Exercise directions: An exact reproduction of each record is required.

Available data:
{"compound": "1T-TiSe2", "system": "+1.6% biaxial strain in the (0001) plane", "method": "r2SCAN+rVV10", "remark": "without LO-TO splitting", "ω_max(Γ) [cm-1]": 295}
{"compound": "TiNbRu2", "space_group": "P4/mmm", "method": "DFT-PBE", "remark": "without LO-TO splitting", "ω_max(Γ) [cm-1]": 289}
{"compound": "HfZrSiO6", "space_group": "P3m1", "method": "MACE-MPA-0 (machine-learned potential)", "remark": "without LO-TO splitting", "ω_max(Γ) [cm-1]": 794}
{"compound": "In2NP", "space_group": "P3m1", "method": "MACE-MPA-0 (machine-learned potential)", "remark": "without LO-TO splitting", "ω_max(Γ) [cm-1]": 473}
{"compound": "TiSi", "space_group": "Cmmm", "system": "+4.5% biaxial strain in the (001) plane", "method": "DFT-PBE", "remark": "without LO-TO splitting", "ω_max(Γ) [cm-1]": 338}
{"compound": "CdHgSSe", "space_group": "R3m", "method": "PET-MAD-S 1.6 (machine-learned potential)", "remark": "without LO-TO splitting", "ω_max(Γ) [cm-1]": 242}
{"compound": "PbGe7", "space_group": "Pmm2", "method": "PET-MAD-S 1.6 (machine-learned potential)", "remark": "without LO-TO splitting", "ω_max(Γ) [cm-1]": 278}
{"compound": "Bi-I", "system": "-1.5% biaxial strain in the (0001) plane", "method": "PET-OMat-S (machine-learned potential)", "remark": "without LO-TO splitting", "ω_max(Γ) [cm-1]": 97, "experiment": "unstrained Bi (rhombohedral, R-3m): highest zone-centre phonon = 100 cm⁻¹ (inelastic neutron scattering)"}
{"compound": "CoNiPI", "space_group": "P3m1", "method": "PET-OMat-S (machine-learned potential)", "remark": "without LO-TO splitting", "ω_max(Γ) [cm-1]": 398}
{"compound": "2H-SiC", "system": "-1% biaxial strain in the (11-20) plane", "method": "GFN1-xTB (tight binding)", "remark": "without LO-TO splitting", "ω_max(Γ) [cm-1]": 736, "experiment": "unstrained SiC (3C (zinc blende), F-43m): highest zone-centre phonon = 797.5 cm⁻¹ (292 K, FTIR reflectance)"}
{"compound": "B5Sb3As2", "space_group": "Imm2", "method": "PET-OMat-S (machine-learned potential)", "remark": "without LO-TO splitting", "ω_max(Γ) [cm-1]": 647}
{"compound": "PbSn4S2Te3", "space_group": "I4mm", "method": "PET-MAD-S 1.6 (machine-learned potential)", "remark": "without LO-TO splitting", "ω_max(Γ) [cm-1]": 234}
{"compound": "CO2", "space_group": "P6222", "method": "DFT-PBE", "remark": "without LO-TO splitting", "ω_max(Γ) [cm-1]": 1204, "experiment": "CO2 (alpha-CO2 (cubic), Pa-3): highest zone-centre phonon = 2344 cm⁻¹ (film, 65 K, infrared transmission spectroscopy)"}
{"compound": "InGaSb2", "space_group": "P3m1", "system": "+3% shear strain between [11-20] and [1-100]", "method": "DFT (LDA)", "remark": "without LO-TO splitting", "ω_max(Γ) [cm-1]": 215}
{"compound": "SrCa2F6", "space_group": "I4/mmm", "system": "+1% biaxial strain in the (001) plane", "method": "DFT-PBE", "remark": "without LO-TO splitting", "ω_max(Γ) [cm-1]": 384}
{"compound": "Cd2Zn2S3Se", "space_group": "P3m1", "method": "Stillinger-Weber (force field)", "remark": "without LO-TO splitting", "ω_max(Γ) [cm-1]": 445}
{"compound": "BaCdBiF", "space_group": "P4/nmm", "system": "-1% uniaxial strain along [001]", "method": "PET-MAD-S 1.6 (machine-learned potential)", "remark": "without LO-TO splitting", "ω_max(Γ) [cm-1]": 213}
{"compound": "Pt3Cu", "space_group": "Pmmm", "system": "at 5 GPa", "method": "MEAM (force field)", "remark": "without LO-TO splitting", "ω_max(Γ) [cm-1]": 197}
{"compound": "Al5GaN6", "space_group": "P31m", "system": "-4.5% uniaxial strain along [0001], other dimensions held", "method": "DFT-PBEsol", "remark": "without LO-TO splitting", "ω_max(Γ) [cm-1]": 769}
{"compound": "MgHgS2", "space_group": "P4/mmm", "method": "PET-OMat-S (machine-learned potential)", "remark": "without LO-TO splitting", "ω_max(Γ) [cm-1]": 262}
{"compound": "Ir2Ni6GeSi3", "space_group": "Pm", "method": "SevenNet-l3i5 (machine-learned potential)", "remark": "without LO-TO splitting", "ω_max(Γ) [cm-1]": 420}
{"compound": "SnSi7", "space_group": "P-43m", "system": "+1.5% uniaxial strain along [110]", "method": "PET-OMat-S (machine-learned potential)", "remark": "without LO-TO splitting", "ω_max(Γ) [cm-1]": 473}
{"compound": "GeSi2O6", "space_group": "C2", "system": "+1% uniaxial strain along [100]", "method": "DFT-PBE", "remark": "without LO-TO splitting", "ω_max(Γ) [cm-1]": 1084}
{"compound": "CaGa2As2", "space_group": "R-3m", "system": "+2% uniaxial strain along [11-20]", "method": "PET-OMAD-S (machine-learned potential)", "remark": "without LO-TO splitting", "ω_max(Γ) [cm-1]": 270}
{"compound": "ZrAlB4", "space_group": "Pmmm", "method": "DFT (LDA)", "remark": "without LO-TO splitting", "ω_max(Γ) [cm-1]": 959}
{"compound": "WVS4", "system": "nanosheet, +1.6% biaxial strain in its plane", "method": "SevenNet-0 (machine-learned potential)", "remark": "without LO-TO splitting", "ω_max(Γ) [cm-1]": 386}
{"compound": "TiSi2", "space_group": "Immm", "method": "DFT-PBEsol", "remark": "without LO-TO splitting", "ω_max(Γ) [cm-1]": 315}
{"compound": "CdCl2-type NiCl2", "space_group": "R-3m", "method": "r2SCAN+rVV10", "remark": "without LO-TO splitting", "ω_max(Γ) [cm-1]": 277}
{"compound": "ReCrO4", "space_group": "Immm", "method": "MACE-MPA-0 (machine-learned potential)", "remark": "without LO-TO splitting", "ω_max(Γ) [cm-1]": 817}
{"compound": "Zr5SiN8", "space_group": "I-4", "method": "DFT (LDA)", "remark": "without LO-TO splitting", "ω_max(Γ) [cm-1]": 781}
{"compound": "CoPtPd2Si4", "space_group": "Pm", "method": "MACE-MPA-0 (machine-learned potential)", "remark": "without LO-TO splitting", "ω_max(Γ) [cm-1]": 377}
{"compound": "Ba2Ca3As2O2", "space_group": "I4/mmm", "method": "PET-OMat-S (machine-learned potential)", "remark": "without LO-TO splitting", "ω_max(Γ) [cm-1]": 350}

Written solution:
{"compound": "1T-TiSe2", "system": "+1.6% biaxial strain in the (0001) plane", "method": "r2SCAN+rVV10", "remark": "without LO-TO splitting", "ω_max(Γ) [cm-1]": 295}
{"compound": "TiNbRu2", "space_group": "P4/mmm", "method": "DFT-PBE", "remark": "without LO-TO splitting", "ω_max(Γ) [cm-1]": 289}
{"compound": "HfZrSiO6", "space_group": "P3m1", "method": "MACE-MPA-0 (machine-learned potential)", "remark": "without LO-TO splitting", "ω_max(Γ) [cm-1]": 794}
{"compound": "In2NP", "space_group": "P3m1", "method": "MACE-MPA-0 (machine-learned potential)", "remark": "without LO-TO splitting", "ω_max(Γ) [cm-1]": 473}
{"compound": "TiSi", "space_group": "Cmmm", "system": "+4.5% biaxial strain in the (001) plane", "method": "DFT-PBE", "remark": "without LO-TO splitting", "ω_max(Γ) [cm-1]": 338}
{"compound": "CdHgSSe", "space_group": "R3m", "method": "PET-MAD-S 1.6 (machine-learned potential)", "remark": "without LO-TO splitting", "ω_max(Γ) [cm-1]": 242}
{"compound": "PbGe7", "space_group": "Pmm2", "method": "PET-MAD-S 1.6 (machine-learned potential)", "remark": "without LO-TO splitting", "ω_max(Γ) [cm-1]": 278}
{"compound": "Bi-I", "system": "-1.5% biaxial strain in the (0001) plane", "method": "PET-OMat-S (machine-learned potential)", "remark": "without LO-TO splitting", "ω_max(Γ) [cm-1]": 97, "experiment": "unstrained Bi (rhombohedral, R-3m): highest zone-centre phonon = 100 cm⁻¹ (inelastic neutron scattering)"}
{"compound": "CoNiPI", "space_group": "P3m1", "method": "PET-OMat-S (machine-learned potential)", "remark": "without LO-TO splitting", "ω_max(Γ) [cm-1]": 398}
{"compound": "2H-SiC", "system": "-1% biaxial strain in the (11-20) plane", "method": "GFN1-xTB (tight binding)", "remark": "without LO-TO splitting", "ω_max(Γ) [cm-1]": 736, "experiment": "unstrained SiC (3C (zinc blende), F-43m): highest zone-centre phonon = 797.5 cm⁻¹ (292 K, FTIR reflectance)"}
{"compound": "B5Sb3As2", "space_group": "Imm2", "method": "PET-OMat-S (machine-learned potential)", "remark": "without LO-TO splitting", "ω_max(Γ) [cm-1]": 647}
{"compound": "PbSn4S2Te3", "space_group": "I4mm", "method": "PET-MAD-S 1.6 (machine-learned potential)", "remark": "without LO-TO splitting", "ω_max(Γ) [cm-1]": 234}
{"compound": "CO2", "space_group": "P6222", "method": "DFT-PBE", "remark": "without LO-TO splitting", "ω_max(Γ) [cm-1]": 1204, "experiment": "CO2 (alpha-CO2 (cubic), Pa-3): highest zone-centre phonon = 2344 cm⁻¹ (film, 65 K, infrared transmission spectroscopy)"}
{"compound": "InGaSb2", "space_group": "P3m1", "system": "+3% shear strain between [11-20] and [1-100]", "method": "DFT (LDA)", "remark": "without LO-TO splitting", "ω_max(Γ) [cm-1]": 215}
{"compound": "SrCa2F6", "space_group": "I4/mmm", "system": "+1% biaxial strain in the (001) plane", "method": "DFT-PBE", "remark": "without LO-TO splitting", "ω_max(Γ) [cm-1]": 384}
{"compound": "Cd2Zn2S3Se", "space_group": "P3m1", "method": "Stillinger-Weber (force field)", "remark": "without LO-TO splitting", "ω_max(Γ) [cm-1]": 445}
{"compound": "BaCdBiF", "space_group": "P4/nmm", "system": "-1% uniaxial strain along [001]", "method": "PET-MAD-S 1.6 (machine-learned potential)", "remark": "without LO-TO splitting", "ω_max(Γ) [cm-1]": 213}
{"compound": "Pt3Cu", "space_group": "Pmmm", "system": "at 5 GPa", "method": "MEAM (force field)", "remark": "without LO-TO splitting", "ω_max(Γ) [cm-1]": 197}
{"compound": "Al5GaN6", "space_group": "P31m", "system": "-4.5% uniaxial strain along [0001], other dimensions held", "method": "DFT-PBEsol", "remark": "without LO-TO splitting", "ω_max(Γ) [cm-1]": 769}
{"compound": "MgHgS2", "space_group": "P4/mmm", "method": "PET-OMat-S (machine-learned potential)", "remark": "without LO-TO splitting", "ω_max(Γ) [cm-1]": 262}
{"compound": "Ir2Ni6GeSi3", "space_group": "Pm", "method": "SevenNet-l3i5 (machine-learned potential)", "remark": "without LO-TO splitting", "ω_max(Γ) [cm-1]": 420}
{"compound": "SnSi7", "space_group": "P-43m", "system": "+1.5% uniaxial strain along [110]", "method": "PET-OMat-S (machine-learned potential)", "remark": "without LO-TO splitting", "ω_max(Γ) [cm-1]": 473}
{"compound": "GeSi2O6", "space_group": "C2", "system": "+1% uniaxial strain along [100]", "method": "DFT-PBE", "remark": "without LO-TO splitting", "ω_max(Γ) [cm-1]": 1084}
{"compound": "CaGa2As2", "space_group": "R-3m", "system": "+2% uniaxial strain along [11-20]", "method": "PET-OMAD-S (machine-learned potential)", "remark": "without LO-TO splitting", "ω_max(Γ) [cm-1]": 270}
{"compound": "ZrAlB4", "space_group": "Pmmm", "method": "DFT (LDA)", "remark": "without LO-TO splitting", "ω_max(Γ) [cm-1]": 959}
{"compound": "WVS4", "system": "nanosheet, +1.6% biaxial strain in its plane", "method": "SevenNet-0 (machine-learned potential)", "remark": "without LO-TO splitting", "ω_max(Γ) [cm-1]": 386}
{"compound": "TiSi2", "space_group": "Immm", "method": "DFT-PBEsol", "remark": "without LO-TO splitting", "ω_max(Γ) [cm-1]": 315}
{"compound": "CdCl2-type NiCl2", "space_group": "R-3m", "method": "r2SCAN+rVV10", "remark": "without LO-TO splitting", "ω_max(Γ) [cm-1]": 277}
{"compound": "ReCrO4", "space_group": "Immm", "method": "MACE-MPA-0 (machine-learned potential)", "remark": "without LO-TO splitting", "ω_max(Γ) [cm-1]": 817}
{"compound": "Zr5SiN8", "space_group": "I-4", "method": "DFT (LDA)", "remark": "without LO-TO splitting", "ω_max(Γ) [cm-1]": 781}
{"compound": "CoPtPd2Si4", "space_group": "Pm", "method": "MACE-MPA-0 (machine-learned potential)", "remark": "without LO-TO splitting", "ω_max(Γ) [cm-1]": 377}
{"compound": "Ba2Ca3As2O2", "space_group": "I4/mmm", "method": "PET-OMat-S (machine-learned potential)", "remark": "without LO-TO splitting", "ω_max(Γ) [cm-1]": 350}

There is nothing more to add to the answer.